#### Text segment

-- Opening Marker --

On Fri, Apr 18, 2008 at 7:13 PM, Scott Taylor
<[EMAIL PROTECTED]> wrote:
>
> On Apr 18, 2008, at 5:14 PM, Rick DeNatale wrote:
>
> > Some have probably already discovered this but I've been working
> > through some ui stories, using the rails integration test stuff.
> >
> > I had a story where one very used step was failing in one place. The
> > failing expectation looked like this:
> >
> > response.should have_tag("tr.group_info_row td",group_title)
> >
> > I wanted to look at the response, but only for the case which was
> > failing, so I changed this to:
> >
> > debugger unless have_tag("tr.group_info_row
> > td",group_title).matches?(response)
> > response.should have_tag("tr.group_info_row td",group_title)
> >
> > And rdebug broke right before the expectation would have thrown its
> > exception, and I could see the problem, which was an earlier step
> > which had checked that the request had redirected without following
> > the redirect.
>
> Yeah - I use this all the time. I have a textmate snippet called
> debug(tab) which inserts the following:
>
> require "rubygems"; require "ruby-debug"; debugger
>
> This allows me to use it in all sort of contexts - migrations, outside
> of rails projects, in failing test cases, etc.
+1 Its awesome.
I also use intellij Idea, which has a console. The console does IO
with the debugger.
Whats cool is I can click or use a shortcut to jump to the file + line
link that the debugger gives.
>
> It should be noted that in other languages (like Smalltalk and lisp)
> the debugger pops up automatically when a test case fails.
>
> I don't know why this technique has never picked up and become popular.

-- Closing Marker --

According to the email thread on debugging failing expectations, what is the name of the textmate snippet that inserts the require and debugger statements?

#### Given data
-- Opening Marker --

Calculated properties

When BaPtTeO6 in P312 is calculated with GW (G0W0 from HSE06), the calculated smallest direct gap is 4.928 eV.

When Mg4ZrAg in P4/mmm is calculated with PBEsol, the formation energy is -0.07 eV/atom.

When ScVO4 in P2/c is calculated with PET-OMAD-S (machine-learned potential), the shear modulus (Hill average) is 61.50 GPa, the Young's modulus (Hill average) is 163.6 GPa, the energy relative to the I41/a structure is 18.24 meV/atom, the Poisson's ratio (Hill average) is 0.330, the longitudinal speed of sound in a polycrystal is 7.413 km/s and the transverse speed of sound in a polycrystal is 3.736 km/s.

-- Closing Marker --

#### Response to the exercise
debug(tab)